Stage of Research
Submitting proposals, conducting research, and administrating sponsored projects involves many different people and units throughout the University of Maryland campus. While there may be some minor variations in processes from department to department and college to college, this page outlines the general process and identifies the appropriate party that has primary responsibility for different activities throughout the life cycle of a sponsored award.
Reliable and secure data center facilities are available for IT hardware colocation use by college and departmental IT units and researchers. Equipment owners provide their own technical support. Accommodations are made for both remote and physical access to equipment.

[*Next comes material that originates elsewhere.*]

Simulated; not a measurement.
{"series": "A free film of tetragonal (P4₂/nmc) Hf0.5Zr0.5O2 with (110) faces, 6 layers of cations thick, at its crystal's own lattice, with n × (HCl taken up) on each face of the cell", "what_changes": "the number n", "about": "These values are gathered from the members' own records, and the series may have further members that aren't given here. A pair of members is compared in the methods that have both. The methods disagree on it if two put it in opposite orders, each by more than any stated margin, and it's otherwise too close to tell if one is within that margin. Signs are counted likewise. A percentage is null where the mean size is within the margin. Agreement between methods doesn't show that they're right.", "quantities": [{"quantity": "the mean surface energy of its two faces, against free HCl at 0 K, in J/m²", "methods_and_checks": ["Single points, in VASP unless another code is named, on r²SCAN+rVV10 structures that the learned potential PET-MAD searched, at 0 K with static nuclei. One-shot HSE06 is HSE06's energy and levels on r²SCAN+rVV10's orbitals, without self-consistency. It hasn't been checked against measurements. A search with twice the effort, from another seed, found a lower form, by over 0.02 J/m², in 4 of 34 films with an ending or moved ions that keep their phase. The largest gain was 0.09 J/m², or 8% of their mean surface energy."], "members": [{"member": "n = 1", "note": "A film that fails our marks for this phase is 0.29 J/m² lower in r²SCAN+rVV10. Any faces with which it leaves its phase are passed over, so its faces needn't be those that it has at other thicknesses.", "r²SCAN+rVV10": 1.001, "r²SCAN": 0.875, "PBEsol": 0.799, "LDA": 0.78, "one-shot HSE06": 0.827, "HSE06": 0.822}, {"member": "n = 2", "note": "A film that fails our marks for this phase is 0.32 J/m² lower in r²SCAN+rVV10. Any faces with 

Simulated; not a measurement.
{"reaction": "Mo(NEtMe)4 → Mo(NHMe)(NEtMe)3 + C2H4", "what": "Loss of an alkene from NEtMe in tetrakis(ethylmethylamido)molybdenum, in the gas", "ligands": {"NEtMe": "ethylmethylamido", "NHMe": "methylamido"}, "about": "Each species is calculated as one uncharged molecule in vacuum, in its lowest form found, whatever its form in a real solid, liquid or vapour. Molecules are chosen to fill series, and some have never been made.", "series": ["Loss of an alkene from NEtMe in M(NEtMe)4, in the gas", "Loss of an alkene from X in MoX4, in the gas"], "method": {"program": "The DFT code, in Gaussian basis sets, with all electrons and scalar relativity (X2C).", "structures": "Shapes, conformers and spins were searched with the learned potential OrbMol-v2. The lowest few of each spin were then relaxed in PBE0-D3(BJ), which also gave the harmonic vibrations. That used x2c-TZVPPall on C and H, and the energies' basis on other atoms.", "energies": "Single points on those structures, each with a search for lower electronic states, in x2c-TZVPPall (quadruple zeta from K on) with added diffuse functions, and with no counterpoise correction. Open shells are unrestricted, and so is a singlet where that lowers it. Each species has the spin that is lowest in ωB97M-V, which is the main method. ωB97M(2) is a double hybrid. Its second-order term can fail badly for a partly filled d shell, above all in the first row.", "thermal_terms": "An ideal gas at 1 bar, of rigid rotors with PBE0-D3(BJ)'s unscaled harmonic vibrations. The entropy of modes under about 100 cm⁻¹ is damped by Grimme's formula. Only one conformer counts, so entropies and free energies of floppy molecules are rough. All the methods share these terms, and the spin–orbit shift.", "charges_and_bond_orders": "Intrinsic charges and spin populations come from the DFT code's own form of intrinsic atomic orbitals, and bond orders are Wiberg–Mayer indices in similar orbitals.", "spin_orbit_coupling": "Its shift is that of self-consistent two-component PBE0, in a triple-zeta basis with spin–orbit core potentials on heavy atoms. A light degenerate radical has its first-order lowering instead, and a free F, Cl or Br atom has its hydride's shift plus that lowering (an atom's from the DFT code's built-in PBE atom)."}, "check_against_measurements": "This kind of step is unchecked, as the check had no such case. On 16 measured enthalpies of reductive elimination (of H2, CH4, SiH4 or a halogen, mostly from groups 13 and 14), ωB97M-V is off by a mean of 11 kJ/mol (3.7%), and passes the marks that were set beforehand.", "check_of_the_search": "Of 139 random reactions that were searched again, with 2.5 times the effort and other random starts, 0 of 263 species and 2 of 32 saddles came out over 4 kJ/mol lower. The largest fall in a barrier was 41 kJ/mol (13%). The reaction enthalpies moved by a mean of 0.1 kJ/mol (0.04%). That leaves out 1 whose repeat hadn't ended.", "products_less_reactants": {"enthalpy_at_298_K_kJ_per_mol": {"ωB97M-V": 88.4, "PBE0-D3(BJ)": 102.2, "r²SCAN-D4": 93.2, "ωB97M(2)": 92.2}, "agreement": "The 4 values agree on its sign. They span 14 kJ/mol, or 16% of ωB97M-V's.", "its_parts_kJ_per_mol": {"ωB97M-V electronic energy": 98.5, "spin–orbit shift": 0.0, "PBE0-D3(BJ) zero-point energy": -13.3, "heating to 298 K": 3.2}, "PBE0-D3(BJ)_entropy_at_298_K_J_per_mol_K": 182, "ωB97M-V_Gibbs_energy_at_1_bar_kJ_per_mol": {"298 K": 34, "500 K": -3, "700 K": -41}, "D3(BJ)_dispersion's_part_of_PBE0's_value_kJ_per_mol": 18.5}, "barrier": {"path": "One step, in the reactant's spin, in which a hydrogen moves from the alkyl group's second carbon to the ligand's donor atom, whose bond to that group breaks. No other mechanism was searched, and one may be faster.", "search": "It's the lowest found in 48 tries with the learned potential OrbMol-v2, refined in PBE0-D3(BJ). Only the potential's own saddle, which lies close by, was followed downhill to both sides.", "check_against_measurements": "This kind of step is unchecked, as the check had no such case. A check on 9 measured activation energies (of β-hydride elimination from alkyls of B, Al and Ga, and of the decay of SiH4, Si2H6 and GeH4) missed its marks, as only 5 gave a saddle in PBE0. With ωB97M-V added for such saddles, 9 of the same cases give one, and ωB97M-V is off by a mean of 10 kJ/mol (6.3%), and most on Si2H6, whose saddle lies under its products. Its changes between like molecules are 83% off, and too few are clear for a verdict.", "from_the_separate_reactants_to_the_saddle_without_tunnelling": {"enthalpy_at_298_K_kJ_per_mol": {"ωB97M-V": 279.2, "PBE0-D3(BJ)": 272.2, "r²SCAN-D4": 264.8, "ωB97M(2)": 279.8}, "agreement": "The 4 values agree on its sign. They span 15 kJ/mol, or 5% of ωB97M-V's.", "its_parts_kJ_per_mol": {"ωB97M-V electronic energy": 292.9, "spin–orbit shift": 0.0, "PBE0-D3(BJ) zero-point energy": -13.1, "heating to 298 K": -0.5}, "PBE0-D3(BJ)_entropy_at_298_K_J_per_mol_K": 8, "ωB97M-V_Gibbs_energy_at_1_bar_kJ_per_mol": {"298 K": 277, "500 K": 275, "700 K": 273}, "D3(BJ)_dispersion's_part_of_PBE0's_value_kJ_per_mol": -3.4}, "saddle_in_PBE0-D3(BJ)": {"imaginary_wavenumber_cm⁻¹": 444, "breaking": [{"bond": "C–H", "length_Å": 1.816, "order": 0.23}, {"bond": "N–C", "length_Å": 1.541, "order": 0.87}], "forming": [{"bond": "N–H", "length_Å": 1.109, "order": 0.63}], "moving_hydrogen's_intrinsic_charge_e": 0.27, "centre's_intrinsic_charge_e": 1.1, "atoms_Å": "Mo 0.000 0.000 0.000; C 2.877 -0.580 2.709; C 2.014 -1.466 1.876; N 1.861 -0.656 0.574; C 2.783 -1.116 -0.470; H 2.385 0.153 1.122; H 3.883 -0.957 2.888; H 2.421 -0.240 3.637; H 1.004 -1.627 2.266; H 2.426 -2.442 1.601; H 2.504 -2.114 -0.809; H 2.760 -0.434 -1.321; H 3.799 -1.145 -0.064; C -0.483 0.805 3.935; C -0.305 1.403 2.550; N -0.985 0.656 1.507; C -2.423 0.796 1.518; H 0.081 1.382 4.670; H -0.110 -0.221 3.956; H -1.530 0.801 4.244; H -0.651 2.448 2.549; H 0.770 1.414 2.327; H -2.855 0.295 0.649; H -2.868 0.344 2.411; H -2.728 1.851 1.492; C -2.015 -1.918 -2.929; C -0.709 -1.915 -2.151; N -0.855 -1.523 -0.760; C -1.542 -2.503 0.058; H -2.485 -0.934 -2.896; H -1.834 -2.174 -3.975; H -2.722 -2.645 -2.529; H -0.009 -1.220 -2.623; H -0.250 -2.913 -2.205; H -1.067 -3.490 -0.020; H -1.518 -2.196 1.104; H -2.593 -2.614 -0.233; C -0.249 1.867 -3.647; C -0.800 1.835 -2.230; N 0.185 1.460 -1.236; C 1.151 2.501 -0.953; H 0.156 0.891 -3.923; H -1.034 2.127 -4.359; H 0.549 2.605 -3.750; H -1.622 1.115 -2.182; H -1.227 2.819 -1.983; H 1.851 2.651 -1.782; H 1.753 2.236 -0.078; H 0.663 3.463 -0.745"}}, "rates": {"method": "Transition-state theory for this one path, with no tunnelling or recrossing. It's capped where the step or its reverse would outrun the collisions of hard spheres 5 Å across. It's the forward rate alone, in the high-pressure limit, so a small molecule at a reactor's pressure can be far slower, and a surface far faster. The rates aren't checked against measurements, and an error of 10 kJ/mol changes one 8-fold at 300 °C. The methods share their entropies, whose error can be tenfold too, and isn't in the spread.", "200 °C": {"log10_of_the_rate_per_s": {"ωB97M-V": -17.4, "PBE0-D3(BJ)": -16.6, "r²SCAN-D4": -15.8, "ωB97M(2)": -17.5}, "spread_across_methods_in_powers_of_ten": 1.6, "in_ωB97M-V": {"set_by": "the saddle", "ΔH_kJ_per_mol": 279, "log10_of_the_prefactor_of_exp(−ΔH/RT)_per_s": 13.4}}, "300 °C": {"log10_of_the_rate_per_s": {"ωB97M-V": -11.9, "PBE0-D3(BJ)": -11.3, "r²SCAN-D4": -10.6, "ωB97M(2)": -12.0}, "spread_across_methods_in_powers_of_ten": 1.4, "in_ωB97M-V": {"set_by": "the saddle", "ΔH_kJ_per_mol": 279, "log10_of_the_prefactor_of_exp(−ΔH/RT)_per_s": 13.5}}, "400 °C": {"log10_of_the_rate_per_s": {"ωB97M-V": -8.1, "PBE0-D3(BJ)": -7.5, "r²SCAN-D4": -7.0, "ωB97M(2)": -8.1}, "spread_across_methods_in_powers_of_ten": 1.2, "in_ωB97M-V": {"set_by": "the saddle", "ΔH_kJ_per_mol": 279, "log10_of_the_prefactor_of_exp(−ΔH/RT)_per_s": 13.6}}}, "species": [{"species": "Mo(NEtMe)4", "name": "tetrakis(ethylmethylamido)molybdenum", "formula": "C12H32MoN4", "spin": "singlet", "spins_tried": ["singlet", "triplet"], "starts_relaxed": {"by the learned potential": 118, "by DFT, until clearly higher": 4}, "in_PBE0-D3(BJ)": {"bonds_to_the_centre": [{"ligand": "NEtMe", "count": 4, "distances_Å": {"Mo–N": 1.934}, "bond_order": 0.99, "relaxed_force_constant_N_per_m": 341, "ligand's_intrinsic_charge_e": -0.28}], "angles_degrees": {"N–Mo–N": [107, 110, 111]}, "centre's_charge_e": {"intrinsic": 1.11, "Bader": 1.9}, "dipole_moment_D": 0.0, "highest_filled_level_eV": -3.94, "orbital_gap_eV": 3.57, "zero_point_energy_kJ_per_mol": 1156.5, "entropy_at_298_K_J_per_mol_K": 692, "strongest_harmonic_infrared_bands_[cm⁻¹,km/mol]": [[609, 163], [1012, 252], [2967, 149], [2976, 582], [3125, 239]], "atoms_Å": "Mo 0.000 0.000 0.000; C 2.932 -0.782 2.725; C 1.923 -1.412 1.776; N 1.732 -0.664 0.548; C 2.832 -0.800 -0.380; H 2.621 0.228 2.998; H 3.923 -0.720 2.273; H 3.022 -1.372 3.639; H 0.956 -1.484 2.284; H 2.234 -2.442 1.546; H 3.057 -1.855 -0.597; H 2.588 -0.305 -1.321; H 3.753 -0.341 0.001; C -0.522 0.925 3.936; C -0.361 1.504 2.538; N -0.990 0.708 1.503; C -2.431 0.823 1.488; H -0.013 1.551 4.673; H -0.095 -0.078 3.985; H -1.572 0.861 4.225; H -0.761 2.530 2.521; H 0.706 1.581 2.307; H -2.839 0.288 0.628; H -2.890 0.391 2.386; H -2.757 1.871 1.424; C -1.981 -1.929 -3.006; C -0.729 -1.932 -2.142; N -0.959 -1.486 -0.782; C -1.650 -2.464 0.029; H -2.413 -0.927 -3.049; H -1.748 -2.245 -4.025; H -2.740 -2.608 -2.614; H 0.015 -1.269 -2.594; H -0.290 -2.942 -2.141; H -1.143 -3.440 0.015; H -1.698 -2.123 1.065; H -2.682 -2.626 -0.307; C -0.429 1.786 -3.648; C -0.838 1.839 -2.184; N 0.215 1.442 -1.271; C 1.252 2.440 -1.128; H -0.111 0.777 -3.920; H -1.264 2.067 -4.293; H 0.396 2.468 -3.860; H -1.691 1.170 -2.030; H -1.188 2.854 -1.941; H 1.828 2.574 -2.052; H 1.956 2.138 -0.350; H 0.840 3.422 -0.853"}}, {"species": "Mo(NHMe)(NEtMe)3", "name": "tris(ethylmethylamido)(methylamido)molybdenum", "formula": "C10H28MoN4", "spin": "singlet", "spins_tried": ["singlet", "triplet"], "starts_relaxed": {"by the learned potential": 110, "by DFT, until clearly higher": 4}, "in_PBE0-D3(BJ)": {"bonds_to_the_centre": [{"ligand": "NHMe", "count": 1, "distances_Å": {"Mo–N": 1.933}, "bond_order": 1.02, "relaxed_force_constant_N_per_m": 333, "ligand's_intrinsic_charge_e": -0.3}, {"ligand": "NEtMe", "count": 3, "distances_Å": {"Mo–N": 1.935}, "bond_order": 0.99, "relaxed_force_constant_N_per_m": 337, "ligand's_intrinsic_charge_e": -0.28}], "angles_degrees": {"N–Mo–N": [108, 109, 110, 111]}, "centre's_charge_e": {"intrinsic": 1.12, "Bader": 1.91}, "dipole_moment_D": 0.2, "highest_filled_level_eV": -3.95, "orbital_gap_eV": 3.65, "zero_point_energy_kJ_per_mol": 1009.0, "entropy_at_298_K_J_per_mol_K": 655, "strongest_harmonic_infrared_bands_[cm⁻¹,km/mol]": [[595, 123], [615, 108], [1012, 192], [2981, 512], [3045, 146]], "atoms_Å": "Mo 0.000 0.000 0.000; C 0.187 -2.671 1.414; N -0.141 -1.261 1.458; H -0.563 -3.278 1.935; H 1.165 -2.897 1.856; H 0.210 -3.006 0.374; H -0.167 -0.926 2.416; C -3.201 -0.885 -1.958; C -1.897 -1.606 -1.641; N -0.719 -0.757 -1.629; C -0.365 -0.251 -2.938; H -3.194 -0.450 -2.958; H -4.043 -1.578 -1.905; H -3.375 -0.079 -1.241; H -1.746 -2.418 -2.369; H -1.978 -2.078 -0.659; H 0.544 0.349 -2.872; H -0.173 -1.078 -3.637; H -1.146 0.378 -3.384; C -2.284 2.223 2.492; C -2.289 1.491 1.158; N -1.024 1.571 0.452; C -0.798 2.860 -0.166; H -1.508 1.816 3.144; H -2.092 3.289 2.365; H -3.248 2.117 2.995; H -2.515 0.435 1.335; H -3.100 1.887 0.527; H -0.704 3.662 0.575; H 0.128 2.838 -0.743; H -1.618 3.135 -0.845; C 3.320 0.787 1.751; C 2.558 1.409 0.588; N 1.861 0.456 -0.256; C 2.755 -0.372 -1.038; H 4.121 0.131 1.408; H 3.771 1.563 2.373; H 2.644 0.197 2.374; H 1.818 2.112 0.981; H 3.252 1.997 -0.030; H 2.177 -1.053 -1.666; H 3.429 -0.980 -0.422; H 3.381 0.245 -1.697"}}, {"species": "C2H4", "name": "ethylene", "formula": "C2H4", "smiles": "C=C", "spin": "singlet"}], "run_times": ["search over shapes, conformers and spins, with the learned potential OrbMol-v2, 3 runs (6 to 49 atoms): 14 to 2,900 s each on 4 vCPUs (AMD EPYC).", "PBE0-D3(BJ) relaxations and vibrations, in the DFT code (49 atoms): 1,262 s on 32 vCPUs (AMD EPYC).", "single points in four functionals, with PBE0's charges and bond orders, in the DFT code, 2 runs (49 atoms): 825 to 1,025 s each on 32 vCPUs (AMD EPYC).", "PBE0-D3(BJ) relaxations and vibrations, in the DFT code (43 atoms): 2,733 s on 16 vCPUs (AMD EPYC).", "single points in four functionals, with PBE0's charges and bond orders, in the DFT code (43 atoms): 1,222 s on 16 vCPUs (AMD EPYC).", "PBE0-D3(BJ) relaxations and vibrations, in the DFT code (6 atoms): 10 s on 4 vCPUs (AMD EPYC).", "single points in four functionals, with PBE0's charges and bond orders, in the DFT code (6 atoms): 17 s on 4 vCPUs (AMD EPYC).", "PBE0 single points without and with spin–orbit coupling, in the DFT code, 3 runs (43 to 49 atoms): 103 to 155 s each on 16 vCPUs (AMD EPYC).", "PBE0 single points without and with spin–orbit coupling, in the DFT code (6 atoms): 3 s on 4 vCPUs (AMD EPYC).", "search for the saddle point, with the learned potential OrbMol-v2 (49 atoms): 2,612 s on 4 vCPUs (AMD EPYC).", "PBE0-D3(BJ) saddle search and vibrations, in the DFT code (49 atoms): 668 s on 32 vCPUs (Intel Xeon)."]}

Need a customized hardware, software, storage and backup, or online solution for your research project? Speak with one of our IT professionals to set you on the right path toward maximizing your resources and utilizing the IT infrastructure that the University offers. We can help you develop a plan for your proposal, estimate costs for budgets, plan for data access and security concerns, and connect you with the resources you need to complete your research.
Our professionals provide expert guidance, project consultation, and technical assistance on various aspects of data curation, especially creating and disseminating open data, code, and other research products. You can consult us about data governance issues, documentation and metadata, data sharing and publishing, long-term archiving, and related topics. In some cases, we can perform pre-dissemination cleaning, transformation, and integration. In addition, we can help with data management or data sharing plans for funding agencies and journals.
The Certificate Program consists of two learning tracks, a beginner track designed for early-to-mid career research administrators and follows the lifecycle of a sponsored project from proposal development through closeout and an advanced track intended to give a deeper understanding of contract and grant administration. Topics include intro to sponsored research at the University of Maryland College Park, developing and submitting the proposal, establishing an award, project management I and II, closeout and beyond and beginner track capstone.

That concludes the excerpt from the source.